First your stubborn lands
And churlish hill-sides, where are thorny fields
Of meagre marl and gravel, these delight
In long-lived olive-groves to Pallas dear.

Sic transit. In our drive north this summer, we went looking for posh olive oil for presents, and found our upmarket grove in suitably “churlish hillsides” south of Llerida - here:

This hedge-like planting is common in fruit orchards, as it makes pruning, spraying and harvesting much easier. Dwarfing stock has long been available for many fruit; the vigorous cherry succumbed in 1965.  Olives will grow as grafts (dixit Virgil) but usually are not, and he warns against letting the obvious stock, wild olives, into your grove (obscurely, for the fire risk). These are very vigorous trees, as here at El Rocio near Seville:

Grafting on to such stock defeats the object. So as in Virgil’s time olives are grown on their own roots from cuttings.
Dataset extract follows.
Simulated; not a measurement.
{"formula": "Bi2CdS4", "space_group": "C2/m", "property": "an insulator's gap by self-consistent GW, with excitons in the screening", "method": {"name": "QSGW with the vertex, starting from the crystal as relaxed in r²SCAN+rVV10", "program": "Our DFT code; VASP 6.6.1", "in_general": "Quasiparticle self-consistent GW, with a vertex that adds the attraction between electrons and holes to its screening, and so removes most of plain QSGW's excess. A like method missed measured gaps by 0.3 eV on average over 101 crystals (Großmann and colleagues, 2025). Spin–orbit coupling and phonons, which both narrow gaps, are left out. Our DFT code calculates the first step and VASP the further cycles. Our own scripts extrapolate the first step in plane waves and k-points, add the cycles' change, corrected for their coarse mesh, and interpolate onto denser bands."}, "structure": {"cell": {"a": 13.032, "b": 3.976, "c": 14.695, "beta": 116.31}, "sites": [["Bi", "4i", 0.2157, 0, 0.3683], ["Bi", "4i", 0.3485, 0, 0.1414], ["Cd", "2a", 0, 0, 0], ["Cd", "2c", 0, 0, 0.5], ["S", "4i", 0.0054, 0, 0.1762], ["S", "4i", 0.1761, 0, 0.6828], ["S", "4i", 0.3348, 0, 0.9573], ["S", "4i", 0.3933, 0, 0.5565]], "relaxed_in": "r²SCAN+rVV10", "starting_structure": "a calculated one from the Open Quantum Materials Database"}, "values": {"band_gap_by_QSGW_with_the_vertex_in_eV": null, "least_direct_gap_by_QSGW_with_the_vertex_in_eV": null}, "notes_on_the_results": {"notes": ["QSGW with the vertex: no result. With the vertex the cycles or their screening don't settle, or the gap closes, on 6 k-points. It counts as no value, but in a run on 6 k-points, with no correction, the gap in successive cycles was 1.67, 0.81, −0.07, −0.01, −0.19, −0.19 eV. In the last three the vertex multiplied ε∞ by 1.91, 22.76, 1.98, whereas a sound run has a steady factor of between 1 and 1.5. So coarse a mesh may be the cause.", "Plain QSGW, by VASP on top of our DFT code's G₀W₀ and without spin–orbit coupling or phonons, does give a gap. Between the two edge states HSE06 gives a gap of 1.98 eV, one step of GW from it gives 2.13 and QSGW gives 2.23. The last figure's numerical error is about ±0.23 eV. Spin–orbit coupling on Bi can narrow the gap by tenths of an eV or more where its p or d states form a band edge, above all a degenerate one."]}, "run_times": {"this_calculation": ["Our DFT code, G₀W₀@HSE06 quasiparticle energies with their ground state (14 atoms, 5 k-points, 849 bands, 100 eV screening cutoff): 60 s on 4 vCPUs (AMD EPYC).", "Our DFT code, G₀W₀@HSE06 quasiparticle energies with their ground state (14 atoms, 24 k-points, 849 bands, 100 eV screening cutoff): 2.6 min on 16 vCPUs (Intel Xeon).", "Our DFT code, G₀W₀@r²SCAN quasiparticle energies with their ground state, 2 runs (14 atoms, 4 k-points): 18 s (849 bands, 100 eV screening cutoff) and 29 s (924 bands, 105 eV screening cutoff) on 4 vCPUs (AMD EPYC).", "Our DFT code, G₀W₀@r²SCAN quasiparticle energies with their ground state (14 atoms, 4 k-points, 1,733 bands, 165 eV screening cutoff): 22 s on 16 vCPUs (AMD EPYC).", "Our DFT code, G₀W₀@r²SCAN quasiparticle energies with their ground state (14 atoms, 4 k-points, 3,339 bands, 260 eV screening cutoff): 2.5 min on 60 vCPUs (AMD EPYC).", "Our DFT code, r²SCAN+rVV10 single point with band energies (14 atoms, 36 k-points, bands at 6 k-points): 6 s on 4 vCPUs (AMD EPYC)."]}}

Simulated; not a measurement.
{"formula": "SrLuCuS3", "space_group": "Cmcm", "property": "spin–orbit splittings at the band edges", "method": {"name": "r²SCAN with spin–orbit coupling", "program": "dft", "known_error": "In our tests on 11 semiconductors with no atom heavier than tellurium, r²SCAN's split-off energies were typically 5% under the measured ones (in Carrier and Wei, arXiv:cond-mat/0403409), while its gaps are usually too narrow, and its spin splittings have had only one test against measurement (Sakano et al., arXiv:1205.3005)."}, "notes": ["The bands, and so the gap, were made self-consistent with spin–orbit coupling, with no atom moved.", "The crystal has an inversion, which with time reversal keeps every level twofold, so no band's spins are split.", "Coordinates of k are in the reciprocal axes of the conventional cell.", "The remaining notes are on the crystal's structure and ground state.", "r²SCAN puts Cu's and Ag's filled d levels too high, so such a compound's gap is typically 0.6 to 1.1 eV too narrow, and can close."], "values": {"r²SCAN_gap_without_the_coupling_eV": 1.55, "r²SCAN_gap_with_the_coupling_eV": 1.55, "valence_top_at": "Γ", "conduction_bottom_at": "zone-boundary point k = (0, 1, 0)", "valence_spin_splitting_meV": 0, "valence_spin_splitting_coefficient_α_eV_Å": 0, "conduction_spin_splitting_meV": 0, "conduction_spin_splitting_coefficient_α_eV_Å": 0}, "structure": {"cell": {"a": 3.889, "b": 12.977, "c": 10.01}, "sites": [["Sr", "4c", 0, 0.2518, 0.25], ["Lu", "4a", 0, 0, 0], ["Cu", "4c", 0, 0.5283, 0.25], ["S", "4c", 0, 0.9256, 0.25], ["S", "8f", 0, 0.3653, 0.5648]], "relaxed_in": "r²SCAN", "starting_structure": "a measured one from the Crystallography Open Database"}, "ground_state": {"method": "r²SCAN", "program": "dft", "energy_above_hull_meV_per_atom": 0, "magnetic_order": "none"}, "notes_on_the_results": {"notes": ["Without the coupling, the valence edge at Γ has three levels within 193 meV. With it, the second pair of levels there lies 63 meV lower than the first, and the third 192 meV lower. The closest fit to one threefold level has a split-off energy of under 1 meV. That doesn't count as a value, since unrelated levels can fit so small an energy by chance.", "Without the coupling, the conduction edge isn't a threefold level that lies clear of the other bands, so it gets no split-off energy.", "The remaining notes are on the crystal's structure and ground state.", "An estimate puts this formula's other structure higher. It rests on a stored DFT result in the DFT code's r²SCAN+rVV10, shifted by a fit to the scale of the DFT code's r²SCAN. Only the shift depends on a structure that a learned potential relaxed."]}, "run_times": {"this_property": ["r²SCAN+SOC single point with band energies (12 atoms, 48 k-points, with a search for the band edges over many further k-points): 16 s on 16 vCPUs (AMD EPYC)."]}}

The story is not a new stock but new varieties. Professor Giuseppe Fontanazza at the Olive Research Centre in Perugia (which for all I know may be a dystopian hotbed of vicious academic intrigue, soulless higher-ed managerialism, and layabout/overpoliticised/careerist students, but I prefer to believe in the bucolic Umbrian idyll) has bred a new dwarf variety, FS I17. Spanish colleagues have followed suit, selecting dwarf cultivars of Arbequina and Arbosana.
The owner of this grove, Hacienda Iber, is a high-end niche producer aiming at international competitions. Sadly but understandably, they closed the doubtless picturesque former onsite mill, and truck the crop to a state-of-the-art facility somewhere else, doubtless all stainless steel Swedish machinery. At this level, growers have to be control freaks  - some Aussie winegrowers harvest at night. Hedge cultivation gives you precisely that: control. The advantages hold for all producers on any scale, so I’m afraid the “timeless” Mediterranean landscape will now change.
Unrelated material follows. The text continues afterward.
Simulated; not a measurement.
{"formula": "Pt3Sb", "space_group": "Cmmm", "property": "electric field gradients and quadrupole couplings", "method": {"name": "r²SCAN", "program": "our DFT code", "known_error": "In our tests on 74 crystals, 83 quadrupole couplings of various elements lay typically 10% from the measured ones, and within 25% four times in five, though small ones can be far off."}, "notes": ["The gradients are for atoms at rest. Vzz is the tensor's principal value of largest size. A coupling is the size of eQVzz/h, for the isotope's tabulated quadrupole moment Q (Stone, IAEA, INDC(NDS)-0833, 2021). A site's number counts its element's sites in the structure's order. The gradients are calculated with harder PAW data than usual, which can change the gradients at elements other than Pt by about a tenth.", "Spin–orbit coupling is left out, which can move the gradients at and beside Pt and Sb. In our tests it moved some heavy elements' by next to nothing, and Bi's in Bi₂Se₃ by over half."], "caution": "Some of these results are doubtful; see the notes after them.", "structure": {"cell": {"a": 5.455, "b": 6.98, "c": 3.567}, "sites": [["Pt", "2a", 0, 0, 0], ["Pt", "4f", 0.25, 0.25, 0.5], ["Sb", "2b", 0.5, 0, 0]], "relaxed_in": "r²SCAN", "starting_structure": "a calculated one from the Alexandria database"}, "values": {"sites": {"Sb": {"Vzz_1e21_V_per_m2": -4.65, "asymmetry": 0.19, "isotope": "121Sb", "quadrupole_coupling_size_MHz": 61.1, "highest_NQR_line_MHz": 18.2}}}, "ground_state": {"method": "r²SCAN", "program": "our DFT code", "energy_above_hull_meV_per_atom": 122, "magnetic_order": "none"}, "notes_on_the_results": {"notes": ["By Löwdin's projections, Pt1's d orbitals hold 9.07 electrons, and dxy + dx²−y² − (dxz + dyz)/2 − dz² is −0.05, with z along the axis of Vzz; Pt2's d orbitals hold 9.07 electrons, and dxy + dx²−y² − (dxz + dyz)/2 − dz² is +0.02, with z along the axis of Vzz. These counts move charge from anions to cations, so they compare only between sites with like neighbours, and to about 0.03 electron. A positive imbalance makes Vzz more positive, but uneven p orbitals, which aren't counted, often outweigh it.", "The gradient at Pt1 and Pt2 is what is left of large parts that cancel. In our repeats of gradients over 0.3 × 10²¹ V/m² that passed our other checks, our DFT code's and VASP's sizes differed by over a quarter at 3 of 36 sites of Pd and 12 of 55 of Pt.", "At Sb, a coarser mesh of k-points may change the gradient by up to a quarter, or by 0.04 × 10²¹ V/m² where it is small.", "Where the asymmetry is near 1, Vzz's sign and axis say little.", "The remaining notes are on the crystal's structure and ground state.", "Another structure of this formula, one from the Materials Project in space group I4/mmm, lies 43 meV per atom below the crystal."]}, "run_times": {"this_property": ["Our DFT code, r²SCAN single point with electric field gradients, 2 runs (4 atoms, 800 eV cutoff): 23 s (5,850 k-points) and 37 s (14,994 k-points) on 16 vCPUs.", "Our DFT code, r²SCAN single point (4 atoms, 3,072 k-points): 36 s on 4 vCPUs (Intel Xeon).", "Together these used 18 vCPU-minutes."]}}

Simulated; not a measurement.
{"formula": "Li2Ba2PuO6", "space_group": "R-3m", "property": "band gap", "method": {"name": "HSE06, without phonons or spin–orbit coupling", "program": "dft", "known_error": "We have no test on such magnets, and in our tests on four magnetic dioxides of actinides HSE06 missed the measured gap by 0.3 eV on average."}, "notes": ["Whether the gap is direct is judged in the zone of the magnetic cell, which is twice as large as the crystal's primitive cell and folds its bands.", "Spin–orbit coupling, which is left out, splits a partly filled f shell, and may change this gap markedly.", "The remaining notes are on the crystal's structure and ground state.", "A partly filled 5f shell has several states in r²SCAN, and a calculation can end in one that is up to 0.1 eV per atom above the lowest, with another gap and another ranking of the magnetic orders.", "r²SCAN puts the filled 5f levels of plutonium too high and the empty ones too low, so the real gap may be much wider than r²SCAN's, as it was by 1.5 to 2 eV in our tests of three dioxides.", "r²SCAN can choose the wrong magnetic order, or give one to a crystal that really has none."], "caution": "The crystal's structure or ground state is in some doubt; see the notes after the results.", "values": {"band_gap_eV": 2.65, "gap_type": "indirect", "least_direct_gap_eV": 2.7, "band_gap_with_spin_orbit_eV": null}, "structure": {"cell": {"a": 5.905, "c": 16.014}, "sites": [["Li", "6c", 0, 0, 0.4243], ["Ba", "6c", 0, 0, 0.2263], ["Pu", "3a", 0, 0, 0], ["O", "18h", 0.1579, 0.8421, 0.0798]], "relaxed_in": "r²SCAN", "starting_structure": "a calculated one from the Alexandria database"}, "ground_state": {"method": "r²SCAN", "program": "dft", "energy_above_hull_meV_per_atom": 29, "band_gap_eV": 0.84, "band_gap_with_spin_orbit_eV": 1.21, "magnetic_order": "antiferromagnetic", "kind_of_order_is_decided_in_this_method": false}, "notes_on_the_results": {"notes": ["HSE06 with spin–orbit coupling isn't set up here for magnets. The change that the coupling makes in r²SCAN would leave a gap of 3.02 eV, but what it does to this partly filled shell there needn't hold in HSE06.", "The remaining notes are on the crystal's structure and ground state.", "The ground state's moments on plutonium are the spins alone, without the orbital moments that spin–orbit coupling brings. The real moments on plutonium, and their order, may be quite different, or they may vanish.", "The magnetic order is undecided, since the lowest states are too close to rank with confidence.", "The gap depends on the order: in r²SCAN and on the same k-points, another state, with a net moment of 2.0 μB per formula unit, has a gap that is 0.09 eV narrower.", "The moments vanish in a run with spin–orbit coupling, so the magnetic order that is given may exist only without it."]}, "run_times": {"this_property": ["HSE06 single point with band energies, 2 runs (22 atoms, 25 k-points, bands at 3 k-points, spin-polarised): 3.9 to 8.6 min each on 16 vCPUs.", "PBEsol+U single point, 2 runs (22 atoms, 16 k-points, spin-polarised): 14 to 23 s each on 4 vCPUs (Intel Xeon).", "PBEsol+U search for the lowest filling of the orbitals (22 atoms, 16 k-points, spin-polarised, light settings): 3.8 min on 4 vCPUs (Intel Xeon).", "Together these used 3.6 vCPU-hours."]}}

I do not think Virgil would have protested; he valued the sheer skill of good husbandry too much. The Cordoba House nonsense will blow over in a week, leaving a nasty taste. Fontanazza’s work will last for centuries. It deserves Virgil’s praise and ours. For the Italian countryside he celebrated was and is man-made. There is negligible wilderness in Europe outside high mountains and the forests of eastern Poland. The aim cannot be to leave Nature alone, it’s too late for that, but to work with her to produce utility and beauty together. Everything in the Mediterranean landscape is a tool, and nothing is just a tool.

Author: James Wimberley

James Wimberley (b. 1946, an Englishman raised in the Channel Islands. three adult children) is a former career international bureaucrat with the Council of Europe in Strasbourg. His main achievements there were the Lisbon Convention on recognition of qualifications and the Kosovo law on school education. He retired in 2006 to a little white house in Andalucia, His first wife Patricia Morris died in 2009 after a long illness. He remarried in 2011. to the former Brazilian TV actress Lu Mendonça. The cat overlords are now three. I suppose I've been invited to join real scholars on the list because my skills, acquired in a decade of technical assistance work in eastern Europe, include being able to ask faux-naïf questions like the exotic Persians and Chinese of eighteenth-century philosophical fiction. So I'm quite comfortable in the role of country-cousin blogger with a European perspective. The other specialised skill I learnt was making toasts with a moral in the course of drunken Caucasian banquets. I'm open to expenses-paid offers to retell Noah the great Armenian and Columbus, the orange, and university reform in Georgia. James Wimberley's occasional publications on the web

4 thoughts on “Olives at the cutting edge”

  1. If you want to see or photograph some lovely olive trees go out in the early evening when the light turns the leaves a shimmery sort of gray-green. A typical olive grove has row upon row of this, often guarded by stone walls. Very nice as sunset approaches.

  2. James,

    Thanks for stimulating pleasant memories of Northern Italy. I remember a high end grove in Tuscany with a special olive that had to be laboriously hand-picked. The owner told us that the workers who did the picking were allowed to be paid in money or in a share of the resulting olive oil, and invariably chose the oil.